One of them is digital asset broker OSL which has started trading stable coins, one form of asset-backed tokens, in the over-the-counter market.
Some industry players also refer to asset-backed tokens as security tokens.
Chief executive Wayne Trench said security tokens would be the next trend in global crypto asset trading in 2019, and urged for clearer regulation in Asia for their issuance and the trade.
The broker currently trades four types of stable coins, whose values are pegged one-to-one to another stable asset such as the US dollar and other hard currencies. Over the past three months, the turnover of all four coins had surpassed US$5 billion each, Trench said.
He said the firm was also technologically ready to expand its services to other security tokens, which are cryptographic tokens that pay dividends, share profits, or invest in other underlying assets that generate profits for their holders.
In contrast, bitcoin, the oldest cryptocurrency and one of the first generation of digital tokens, whose “fair value” is driven by forces of demand and supply and often used as a means of payment for products and services.
“We have plans to expand our platform to include security tokens as and when the regulatory landscape permits.
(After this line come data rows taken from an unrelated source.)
Surrogate-model predictions for real and hypothetical materials:

ScCuAl (space group No. 74) was studied in ML-r2SCAN meta-GGA, where its bulk elastic modulus equals 106 GPa.
ZrSc$_{5}$FeCo$_{3}$B$_{5}$ (space group No. 225) was studied in ML-r2SCAN meta-GGA, where its bulk elastic modulus equals 142 GPa.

Crystal  Space group  Method  Birefringence
rhombohedral Ca$_{2}$Zr$_{7}$O$_{16}$  R$\bar{3}$  ML-r2SCAN  0.034
orthorhombic BaCaMnTe$_{3}$  Cmcm  ML-r2SCAN+rVV10 and PBEsol+U  0.074
orthorhombic rhodium(III) oxide hydroxide  Pnma  ML-HSE06  0.169
BeF2  Cmc21  ML-r2SCAN  0.011
rhombohedral FrDySe$_{2}$  R$\bar{3}$m  ML-HSE06  0.140
rhombohedral BaGa$_{15}$BiO$_{25}$  R$\bar{3}$c  ML-r2SCAN  0.022
tetragonal BiGaO$_{2}$S  P4mm  ML-HSE06  0.184
triclinic InPSeS$_{3}$  P1  ML-HSE06  0.095
monoclinic Sr$_{2}$SeO$_{4}$  C2/m  ML-r2SCAN+U and HSE06  0.134
K7RbPd4Se8  I-42d  ML-r2SCAN and r2SCAN+rVV10  0.743
HfTcGe2O7  C2  ML-HSE06  0.081
monoclinic CaZnIn$_{5}$Ge$_{2}$N$_{9}$  Pm  ML-r2SCANh, of the electrons alone, at long wavelengths  0.049
monoclinic In$_{12}$Te$_{3}$P$_{4}$S$_{9}$  C2/c  ML-r2SCAN and r2SCAN+rVV10  0.080
tetragonal B$_{2}$AsN  I$\bar{4}$2d  ML-HSE06  0.028
tetragonal C$_{10}$H$_{6}$CuN$_{4}$NiS$_{4}$  P4$_{2}$/mmc  ML-HSE06  0.420
monoclinic silver hexafluorogermanate  C2/m  ML-r2SCAN  0.030
Mg4Al2Te7  Cc  ML-HSE06  0.031
trigonal BiGeO$_{3}$  P$\bar{3}$1m  ML-HSE06  0.119
SrAl2TeO6  C2/c  ML-r2SCAN  0.134
tetragonal BeGa$_{2}$S$_{4}$  I$\bar{4}$2m  ML-r2SCAN  0.021
tetragonal Cs$_{3}$W(O$_{2}$)$_{4}$  I$\bar{4}$2m  ML-r2SCAN  0.024
orthorhombic NaLi$_{3}$Zr$_{2}$Zn$_{2}$O$_{8}$  Pmn2$_{1}$  ML-r2SCANh, of the electrons alone, at long wavelengths  0.056
SeFePO4  Pnma  ML-HSE06, on the structure from r2SCAN+U, of the electrons alone, at long wavelengths  0.153
BaMgV2F9  C2  ML-HSE06  0.237
MnGeF6  R-3  ML-HSE06  0.008
MgMnO2  I-42d  ML-r2SCAN+U and HSE06  0.013
rhombohedral Mg$_{3}$Mo$_{2}$O$_{9}$  R$\bar{3}$  ML-HSE06, of the electrons alone, at long wavelengths  0.012
MgMnSc2O6  P21/c  ML-HSE06  0.102
Ag2Al2Te3S  C2  ML-r2SCAN  0.066
triclinic Y$_{8}$Sc$_{4}$Te$_{9}$As$_{6}$  P$\bar{1}$  ML-HSE06  0.099
triclinic AgVAs$_{2}$Se$_{6}$  P1  ML-r2SCAN+rVV10 and HSE06  0.758
SrZnCl4  Pbcn  ML-HSE06  0.025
A fitted model's guesses

| compound | functional | remark | effective workfunction Φ$_{eff}$ [eV] |
|---|---|---|---|
| film of ReAu on amorphous HfSiO$_4$ | ML-r²SCAN | a learned potential made the glass; this method failed a lab check | 4.8 |
| film of CoHf on amorphous HfO$_2$, with 2 O/nm² at the interface | ML-r²SCAN | a learned potential made the glass; this method failed a lab check | 3.7 |
| film of Re$_3$Os on amorphous ZrO$_2$, with 2 O/nm² at the interface | ML-r²SCAN | a learned potential made the glass; this method failed a lab check | 4.4 |
| film of Ba$_3$Al on amorphous SiO$_2$ | ML-r²SCAN | a learned potential made the glass; this method failed a lab check | 2.8 |
| film of crystalline OsRu on amorphous HfO$_2$ | ML-r²SCAN | a learned potential made the glass; this method failed a lab check | 4.6 |
| film of Sb$_3$Zr on amorphous SiO$_2$ | ML-r²SCAN | a learned potential made the glass; this method failed a lab check | 4.4 |
| film of MgTa on amorphous ZrO$_2$, with 7 O/nm² at the interface | ML-r²SCAN | a learned potential made the glass; this method failed a lab check | 3.5 |
| film of crystalline HfNbN$_2$ on amorphous ZrO$_2$ | ML-r²SCAN | a learned potential made the glass; this method failed a lab check | 3.8 |
| film of crystalline Ta$_3$Be on amorphous HfO$_2$, with 2 O/nm² at the interface | ML-r²SCAN | a learned potential made the glass; this method failed a lab check | 3.8 |
| crystalline Nb3YN4 on amorphous ZrO2 | ML-r²SCAN | a learned potential made the glass; this method failed a lab check | 3.6 |
| film of crystalline Sc on amorphous SiO$_2$ | ML-r²SCAN | a learned potential made the glass; this method failed a lab check | 3.3 |
| film of W$_3$Zr on amorphous ZrO$_2$ | ML-r²SCAN | a learned potential made the glass; this method failed a lab check | 3.8 |
| film of Sn$_3$Pt on amorphous ZrO$_2$ | ML-r²SCAN | a learned potential made the glass; this method failed a lab check | 4.3 |
| largely disordered Tl3Mg on amorphous HfSiO4 | ML-r²SCAN | a learned potential made the glass; this method failed a lab check | 3.9 |
| film of largely disordered MoTl on amorphous HfSiO$_4$ | ML-r²SCAN | a learned potential made the glass; this method failed a lab check | 4.1 |
| MoSn on amorphous SiO2 | ML-r²SCAN | a learned potential made the glass; this method failed a lab check | 4.3 |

Apart from stable coins, we also see growing demand in asset-backed, and security tokens backed by precious metal, real estate and equity,” said Trench.
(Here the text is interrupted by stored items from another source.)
A fitted model's guesses for possibly hypothetical materials (not simulated directly):

When the dicalcium cuprate (110) surface [Cmm2] (from the bulk band edges) is calculated with ML-r2SCAN+U, the E_vac − E_VBM is 3.7 eV.

When CsNiRuIr3Si2As2 [P-1] is calculated with ML-r2SCAN, the compression modulus is 62 GPa.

crystal & symmetry & case & theory & ionization energy [eV] \\
\hline
trigonal O2 Pb3 Sr9 & P-3m1, #164 & (0001) face & ML-r2SCAN & 2.83 \\
Ga3AsSe3 & R3m & (11-20) surface & ML-r2SCAN+rVV10 & 5.69 \\
monoclinic F3 Fr2 Li1 & C2/m, #12 & (201) face & ML-r2SCAN & 5.45 \\
monoclinic Be1 Ge1 O4 Sr1 & Cc, #9 & (11-1) face & ML-r2SCAN & 5.72 \\
tetragonal Mg1 O4 Sn1 Zr1 & I4/mmm, #139 & (110) face & ML-r2SCAN+rVV10 & 5.01 \\
orthorhombic Bi2 Ca2 O5 & Cmce, #64 & (100) face & ML-r2SCAN & 4.95 \\
monoclinic C8H17B10NO & P2_1, #4 & (101) face & ML-r2SCAN+rVV10 & 6.17 \\
cubic Mg2 S1 Se7 Sn3 & P2_13, #198 & (100) face & ML-r2SCAN & 6.04 \\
Estimates from a network trained on simulations for known or invented materials:

1. AgPdF$_3$ [P2$_1$/m]: ML-r²SCAN m$_h$* 2.23 m_e
2. Ra(AsF$_6$)$_2$ [R3]: ML-r²SCAN+rVV10 m$_h$* 28.3 m_e
3. TlAgIn$_2$Cl$_8$ [R$\bar{3}$]: ML-r²SCAN+rVV10 m$_h$* 7.1 m_e
4. CsCoSe$_2$ [Immm]: ML-r²SCAN+rVV10 m$_h$* 1.43 m_e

Implemented on the blockchain smart contracts, proponents argued that costs of investment and trading for security tokens that are backed by illiquid assets like gold, property or art work, are lower as they could be broken up into percentage ownership among investors.
However, some market players are less optimistic about any imminent regulatory certainty on the “second generation” tokens, at a time when many regulators are still grappling with regulating the various earlier complex digital instruments.
Kevin Loo, co-founder of cryptocurrency fund manager CryptAM, said his firm’s funds had not invested in any initial coin offerings (ICOs) or security token offerings (STOs), which are private fundraising activities used by start-ups.
“While we welcome the introduction of security token offering in the future, bringing further innovation to the fintech scene, we are mindful that the road ahead for regulatory approval for STO is likely some way off into 2019,” said Loo.
In Hong Kong, the Securities and Futures Commission (SFC) has introduced last month a conceptual framework for the potential regulation of virtual asset trading platforms and invited eligible platform operators to enter a “regulatory sandbox” to jointly explore issues surrounding regulation and licensing.
In the US, the SEC has warned that many ICOs can be securities offerings, entailing the issuers to register their tokens as securities or seek an exemption.
Meanwhile, some security token trading platforms, such as OpenFinance, has reportedly sought to be regulated as an alternative trading system with the SEC, instead of an exchange, through a registration as a broker-dealer.